Strange. I didn’t hate gi when I was under knee ride and couldn’t escape. Or when I couldn’t pass someone’s spider guard.
My introduction to BJJ was very traditional (here’s three random techniques, now let’s roll). The techniques were always shown in intricrate detail. This was great when I could successfully apply the techniques, but not so good when I couldn’t. The more detail I had on a technique, the worse I felt when I couldn’t apply it.
To escape knee ride, insert frames then move your hips away. That’s pretty simple. If I couldn’t escape it’s because either my frames weren’t working or I wasn’t moving my hips. I could troubleshoot on the fly.
I was never shown any effective ways to deal with the spider guard, so it was always an interesting puzzle when I found myself there.
But side control bottom. I knew so much about the technique to escape that position. My hands had to be placed in a precise position. My feet needed to be angled just right. I needed to bridge on a perfect angle. My shoulders needed to be rounded. I needed to move my hips in a precise way after the bridge. I needed to insert my knee to the exact depth… I drilled (back then I though dead repetitions were drilling) that technique until it looked like Aikido.

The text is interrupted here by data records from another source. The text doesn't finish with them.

In place of calculations or measurements, all entries below give a machine-learned model's estimate of what the named method would yield. Some random noise has been added.

The segregation energy (energy change on moving the dopant from inside the semiconductor to its most stable interface site) for the Zn_Si substitutional defect at the plane of contact between Hf5Si3 and Si (111) (remark: an idealized interface), according to surrogate DFT-r2SCAN, is -1.53 eV.
Within surrogate DFT-r2SCAN, the interfacial segregation energy for the P_Si substitutional defect at an interface site in the Co/Si (001) stack (remark: an idealized interface) comes to -1.09 eV.
With exchange and correlation described by surrogate DFT-r2SCAN, the segregation energy (best interface site versus semiconductor bulk, negative values favour pile-up) for an interface between TiAl3 (D022) and Si (111) containing the As-on-Si substitution (remark: an idealized interface) is -0.9 eV.
The interface segregation energy (referenced to the dopant inside the semiconductor, negative if the best interface site attracts it) that surrogate DFT-r2SCAN assigns to the Ag interstitial located at the Si (111)/NbPt2 boundary (remark: an idealized interface) is -2.8 eV.
The surrogate DFT-r2SCAN functional places the segregation energy per dopant atom for the NbCr2/Si (001) heterointerface hosting an interstitial Ni atom (remark: an idealized interface) at about -2.0 eV.
Within surrogate DFT-r2SCAN, the interfacial segregation energy for the In_Ge substitutional defect at the interface of Ge (001) with an overlayer of Bi (remark: an idealized interface) comes to -0.5 eV.
For the interface segregation energy for substitutional In on the Ge site in the interfacial region of Ni3Si/Ge (110) (remark: an idealized interface), the surrogate DFT-r2SCAN value is -1.01 eV.
Surrogate DFT-r2SCAN predicts the dopant segregation energy for B on the Si sublattice at an interface site in the Nb4N5 (relaxed from COD 1539323)/Si (001) stack (remark: an idealized interface) to be about -0.58 eV.
What does surrogate DFT-r2SCAN give for the segregation energy (negative when the best interface site is more stable than a site inside the semiconductor) of one N atom in place of a host Si atom sitting between the GdSi film and the Si (110) surface (remark: an idealized interface)? about -3.05 eV.
Note that the surrogate DFT-r2SCAN dopant segregation energy for an extra C atom between lattice sites at the SiO1.22N0.52/SiGe (001) interface (remark: an idealized interface; a learned potential made the glass) is -1.5 eV.
Property: segregation energy (energy change on moving the dopant from inside the semiconductor to its most stable interface site); system: the Se-on-Si substitution at the junction of Pt2Si and SiGe (110) (remark: an idealized interface); surrogate DFT-r2SCAN value: -1.59 eV.
Next is Ru at an interstitial site where Ho0.7Si0.3O1.41N0.16 meets Ge (001) (remark: an idealized interface; a learned potential made the glass), where surrogate DFT-r2SCAN puts the best-site segregation energy (interface minus semiconductor interior) at -1.4 eV.
The interfacial segregation energy (energy at the preferred interface site, taking the semiconductor interior as zero) that surrogate DFT-r2SCAN assigns to Mg at a site normally held by Si located at the Si (111)/Sr boundary (remark: an idealized interface) is about -3.6 eV.
At the surrogate DFT-r2SCAN level, the segregation energy (minimum dopant energy over interface sites minus its energy within the semiconductor) for an interface between ScGe (CrB type) and Si (001) containing Zn occupying one Si site (remark: an idealized interface) is -2.1 eV.
Evaluating the solute segregation energy (energy with the dopant at its preferred interface site less that with it in the semiconductor) for a single B atom replacing Si placed at the Cu3Se2 (relaxed from COD 9009856)-on-Si (110) interface (remark: an idealized interface) with surrogate DFT-r2SCAN gives -0.7 eV.
The short answer is that the surrogate DFT-r2SCAN interface segregation energy (referenced to the dopant inside the semiconductor, negative if the best interface site attracts it) for the Bi-on-Ge substitution at the interface that Ge (110) forms with WSi2 (remark: an idealized interface) is about -0.9 eV.
When NiSi2 on Ge (111) with an extra Zr atom between lattice sites at the interface (remark: an idealized interface) is treated with surrogate DFT-r2SCAN, the interfacial segregation energy is -2.4 eV.
The surrogate DFT-r2SCAN result for the interface segregation energy of Sn substituting for Si at the interface of PdSn4 (relaxed from COD 1536196) on Si (110) (remark: an idealized interface) is -0.2 eV.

But it rarely worked in a roll. Which is why I hated the gi. I knew so much detail about the technique that of course I was doing it correctly. My opponents were grabbing onto my gi and preventing my escape, and so the gi was to blame. (Yep, ego problems aplenty there).
I now understand that the problem was an excess of theoretical knowledge and a lack of experiential knowledge. My experience as a coach and instructor has taught me that showing less detail on a technique (and even avoiding techniques altogether) paradoxically produces athletes that are much more competent and technically proficient. When I limit myself to only sharing the one or two concepts of a position that have the biggest effect on success, the athletes will fill in the minor details themselves as they experiment during drilling. The knowledge they gain is all experiential, which means it is retained easier and internalised faster.
So how do I teach side control escapes now? Simple, “Don’t let your opponent control your head. Then either get your guard or turn to your knees and attack”. I’ll add details such as posture and movement as they drill, but the important points have already been made. This method limits frustration as the athlete is now thinking “How do I achieve this goal”, rather than “But I’m doing all the moves right, why isn’t it working”.